Arab Democrats – Doing it For Themselves?

Forty years’ after the war of 1967 exposed the true nature of regimes whose dubious legitimacy rested on their hostility to Israel, a new Arab Foundation for Democracy is on the way. Supported by Qatar’s absolute monarchy, the foundation will nevertheless aim to encourage the region’s rulers to “adopt democratic culture”, a worthy aspiration given the evidence that Arab regimes’ penchant for pseudo-democratic elections is feeding skepticism about democracy.


The foundation, announced at an Arab democracy forum attended by several hundred delegates from across the region, will be the “biggest civil organisation in the Arab world that supports democracy,” said Saad Eddin Ibrahim, the Egyptian academic and activist, who will join the foundation’s board along with Sadiq Al Mahdi, former Sudanese prime minister, former German foreign minister Joschka Fischer, Canada’s former prime minister Kim Campbell, Emma Bonino, Italy’s European affairs minister, and Ali Fakhroo, Bahrain’s former minister of education.


While the region’s democratic deficit has prompted a range of governmental and civil society initiatives, they have been primarily externally-driven. Local activists have also expressed frustration that the West continues to deal with the region’s dictators, apparently contradicting their own rhetoric.

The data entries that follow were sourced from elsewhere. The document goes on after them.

DFT results

Br1 Cl6 Nb3 in I4/mmm, #139
functional: DFT-HSE06
computed band gap: 0.94 eV

Ir1 La1 Zn1(210) in Pnma, #62
functional: PET-MAD
adsorption energy of whole CH4 by a learned potential, which relaxed the structures: -0.33 eV

Cl2 O1 Ti1 in C2/m, #12
functional: r2SCAN+rVV10
volume: 19.1 Å³ per atom

BaAs4O6Te in P6/mmm
functional: r2SCAN+rVV10
volume: 16.8 Å³ per atom

In2 Mg6 Tl1 in P-62m, #189
functional: DFT-r2SCAN
net magnetic moment: 0.00 μB per atom

Ir2 Ni1 Zn1 in P4/mmm, #123
functional: DFT-r2SCAN
formation energy: -0.03 eV per atom

LuTiRu2 in Fm-3m
functional: DFT-PBE
volume: 16.5 Å³ per atom

4H-SiC:Al ([Al] = 10^19.5 cm⁻³, growth temperature 1550 °C, anion share 1)
functional: VASP (PBEsol)
remark: in holes, at the solubility limit
log10 of the doping limit per cm³: 19.52

Zr3Co3SnBi2 in I-4m2
functional: DFT-r2SCAN
formation energy: -0.41 eV per atom

GaAs doped to 10^19.5 cm⁻³ with beryllium and grown at 950 °C with the anion chemical potential a fraction 0.5 of the way from the anion-poor to the anion-rich limit
functional: VASP (PBEsol)
log10 of the holes per cm³: 19.50
log10 of the compensating charge per cm³: 14.85
log10 of the solubility per cm³: 20.82
supersaturation: -0.760 eV

CuS in F-43m, (311) surface
functional: DFT-r2SCAN
surface energy: 0.60 J/m²

Al1 Si1 Sr1 in P6_3/mmc, #194
functional: DFT-PBEsol
volume: 24.1 Å³ per atom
GaS/SnS bilayer by r²SCAN+rVV10 with HSE06 band edges (remark: this method failed a lab check: barrier for holes) => hole barrier from the lower sheet into the upper 1.74 eV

DFT results

Bi2InLa (P4/mmm, tetragonal); r2SCAN+rVV10; Im ε_inter at ħω = 3 eV 14; Im ε_inter at ħω = 5 eV 6.6
LaMgZnGa2 (I-4m2); r2SCAN meta-GGA (remark: metallic, and in good metals electrons carry most of the heat); ratio of bulk modulus to shear modulus 1.35; longitudinal sound velocity 4.81 km s⁻¹; transverse sound velocity 2.94 km s⁻¹; Debye-averaged speed of sound 3.24 km s⁻¹; θ_Debye 350 K; minimum phonon thermal conductivity 0.78 W/mK
Rh2PdPt9 (P4/mmm); r2SCAN meta-GGA; formation energy from the elements -0.02 eV per atom
Nb4Pt3Ru (Pmmm, orthorhombic); r2SCAN meta-GGA; Im ε_inter at ħω = 3 eV 20; Im ε_inter at ħω = 5 eV 14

Computed values

We ran r²SCAN on cubic lithium gallium nitride [Ia3̄, cubic] and found that its wavenumber of the highest-lying longitudinal polar phonon is 765 cm-1.
When tetragonal Ta₂FePdSn₂ [I4̄2d, tetragonal] is calculated with r²SCAN, the wavenumber of the highest-lying longitudinal polar phonon is 314 cm-1.
When orthorhombic Ca₂PdO₄ [Pbam, orthorhombic] is calculated with r²SCAN, the wavenumber of the highest-lying longitudinal polar phonon is 625 cm-1.
When monoclinic SbB₃O₆ [C2, monoclinic] is calculated with r²SCAN, the wavenumber of the highest-lying longitudinal polar phonon is 1530 cm-1.
We ran r²SCAN on ErVO4 [I41/a] and found that its wavenumber of the highest-lying longitudinal polar phonon is 920 cm-1.
We ran r²SCAN on tetragonal ScSnTaO₆ [P4₂nm, tetragonal] and found that its wavenumber of the highest-lying longitudinal polar phonon is 801 cm-1.
When Ca3P2 [C2/m] is calculated with r2SCAN and r2SCAN+rVV10, the wavenumber of the highest-lying longitudinal polar phonon is 366 cm-1.
When cubic Li₂ZnGe [F4̄3m, cubic] is calculated with r²SCAN, the wavenumber of the highest-lying longitudinal polar phonon is 376 cm-1.
When orthorhombic PtSiS [Pca2₁, orthorhombic] is calculated with r²SCAN, the wavenumber of the highest-lying longitudinal polar phonon is 485 cm-1.
When rhombohedral ZnIn₂TiO₆ [R3, rhombohedral] is calculated with r²SCAN, the wavenumber of the highest-lying longitudinal polar phonon is 713 cm-1.
We ran r2SCAN+U and HSE06 on o-lithium manganese(III) oxide and found that its wavenumber of the highest-lying longitudinal polar phonon is 769 cm-1.
We ran r2SCAN and r2SCAN+rVV10 on orthorhombic Cs₃Na₂SnP₃ [Cmce, orthorhombic] and found that its wavenumber of the highest-lying longitudinal polar phonon is 313 cm-1.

“Under no circumstances,” said secretary of state Condoleezza Rice would the president or administration “turn its back on … the essential fact about the Middle East, which is that without reform and democratization you’re going to have a false stability which will continue to give rise to extremism.” The fact that regional security and other imperatives necessarily temper such good intentions is scant consolation to those Arab democrats who question the West’s commitment to supporting Arab democrats and fear that the era of optimism for democracy in the Middle East has ended.


The rationale for the new foundation appears to be that perhaps an “Arab-formulated, -funded, and -managed process” may help spur what one commentator calls the “impressive — even heroic …. But powerless Arabs [who] believe deep in their bones that democracy will spur the sensible and stable statehood that has been such an elusive goal.”


The former Mauritanian president Ali Mohamed Ould Val and former Sudan president Abdul Rahman Sewar el-Dahab addressed the inaugural session as rare examples of Arab leaders who “gave up power willingly“. The forum urged Arab regimes to expand political participation, enhance the role of civil society groups by securing a suitable legal framework and to meet international standards on free and independent media. Participants stressed the importance of an independent judiciary for curbing arbitrary rule and establishing good governance.


Egyptian dissident Ibrahim reminded delegates that the Arab world took part in the first three global “democratic waves”. He remains guardedly optimistic about the region’s democratic prospects. “In the medium and long run, the region is discovering very slowly that democracy is a solution,” he says. He cites the silent majority potential constituency for liberal-democracy, including Egypt’s new “very exciting” Democratic Front Party that could fill the vacuum left by the incarceration of Ayman Nour and the suppression of his al-Ghad party. This may go some small way to addressing a fundamental problem described by the National Endowment for Democracy’s Carl Gershman: “Liberal reformers occupy a narrow political space between authoritarian regimes and Islamist opposition movements, both of which benefit from their mutual antagonism at the expense of the small democratic center.”


The forum’s closing statement insisted that reform in the Arab world must be an “internal matter that is based on national consensus.” Surveys of Arab opinion suggest skepticism towards externally-driven democracy promotion although there is widespread support for democratic values and a demand for assistance in capacity-building, expanding employment, and improving health care and education.”


The Qatar emir’s commitment to democratic reform prompted a few quizzically raised eyebrows. The region’s regimes have a notoriously dubious commitment to political reform. But the alternative, according to a recent analysis of Arab economies, is “a vicious circle in which impoverishment, discontent, militancy, and repression feed upon one another, deterring reform and impeding growth.”


Syria is “a terrific case study of how Arab dictatorships work – and why they stay in power,” argues Barry Rubin, author of an insightful analysis outlining The Truth About Syria. Yet the Baathist regime continues to defy confident predictions of its demise.


The Ba’athists are proven masters of a strategy commonly practiced by the region’s ruling cliques: flirting with radical Islamists while suppressing liberals and democrats, and using the pretext of conflict with Israel to justify internal repression. “The regime has given unprecedented leeway for opening mosques, setting up Islamic-favored institutions and preaching fiery sermons as long as they are not directed at Bashar,” notes Rubin. Similarly, public attention is deflected from the dysfunctional state and flaccid economy, he notes, as “the great excuse, the external enemy, is used to justify a system that is ineffective except to fulfill an elite’s greed and self-interest.”